A UK based researcher has criticized a situational report on Eritrea commissioned by Denmark’s Immigration Service as “flimsy and harmful” because the report portrayed Eritrea’s rights environment as ‘stable’.

Eritrean Refugees In Israel

Gaim Kibreab, a researcher professor and Course Director of the Refugee Studies at London South Bank University in the UK contributed to the Danish Immigration Service’s report, but has faulted the report’s authors for ignoring his concerns despite his attempts to make corrections before the report was concluded.

“I feel betrayed and demand my name be taken off the report. They have basically ignored a lot of facts and hand-picked a few that fit the conclusion." Kibreab told Politiken.

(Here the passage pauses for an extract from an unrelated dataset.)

Predictions of a model fitted to DFT for real and hypothetical materials (not simulated directly).

the interface between TiAl(101) and MgTiO₃(10−14) was studied in ML-r2SCAN+rVV10 with HSE06 band edges, where its n-type Schottky barrier height equals 0.8 eV. the interface between Ir(001) and YAlO₃(100) was studied in ML-r2SCAN+rVV10 with HSE06 band edges, where its n-type Schottky barrier height equals 3.8 eV. Within ML-r2SCAN+rVV10 with HSE06 band edges, Os(0001) on LiF(110) (rock salt structure) is found to have an n-type Schottky barrier height of 6.3 eV. Within ML-r2SCAN+rVV10 with HSE06 band edges, the interface between Ta(110) and Sc₂Si₂O₇(110) is found to have an n-type Schottky barrier height of 1.6 eV. Within ML-r2SCAN+rVV10 with HSE06 band edges, the interface between Ni(111) and YPO₄(100) is found to have an n-type Schottky barrier height of 3.7 eV. CuPd(110) on SrO-ended SrTiO3(001) (cubic perovskite structure) was studied in ML-r2SCAN+rVV10 with HSE06 band edges, where its n-type Schottky barrier height equals 1.5 eV. the interface between Cu₃Au(111) and quartz-type GeO₂(0001) was studied in ML-r2SCAN+rVV10 with HSE06 band edges, where its n-type Schottky barrier height equals 0.5 eV. Within ML-r2SCAN+rVV10 with HSE06 band edges, the interface between Re(0001) and GaN(11−20) is found to have an n-type Schottky barrier height of 1.1 eV. Within ML-r2SCAN+rVV10 with HSE06 band edges, the interface between Mo(110) and Li₂O(110) is found to have an n-type Schottky barrier height of 2.9 eV. the interface between Rh(111) and SnO₂(110) was studied in ML-r2SCAN+rVV10 with HSE06 band edges, where its n-type Schottky barrier height equals 0.2 eV. the interface between CuAu(101) and Ca-terminated CaZrO₃(010) was studied in ML-r2SCAN+rVV10 with HSE06 band edges, where its n-type Schottky barrier height equals 2.5 eV. the interface between V(110) and AlF₃(10−10) was studied in ML-r2SCAN+rVV10 with HSE06 band edges, where its n-type Schottky barrier height equals 3.5 eV.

Until recently, Denmark like many other European countries had favorable immigration policies towards Eritrean refugees due to serious human rights violations perpetrated by the authoritarian Eritrean regime under President Isias Afwerke.

But analysts believe that spikes in recent asylum applications from Eritrean refugees was behind Denmark’s decision to halt asylum applications this summer pending a report by the Danish Immigration Service. Denmark averaged around 10 Eritrean refugees per month in the first quarter of 2014 but, in July, the monthly average rose to 514.

Last week the Danish Immigration Service announced much tougher immigration processes for Eritrean refugees citing a more stable rights environment and based on the controversial report faulted by observers including an Amnesty International (AI).

“The report seems to be a stunning piece of deliberate politics, concluding one thing but containing the opposite. It concludes that the situation in Eritrea is now stable enough to abandon the automatic asylum right to citizens from Eritrea, but in the Appendix there is substantial evidence to the contrary."-AI spokesman Ole Hoff-Lund told the Anadolu Agency.

Eritrea has been singled out by numerous human rights organizations as having one of the most repressive governments in the world.

The country’s notorious policy of forcibly instituting open-ended and poorly-paid mandatory military conscription has resulted in hundreds of thousands of refugees around the world as young Eritreans risk their lives to escape indefinite military service.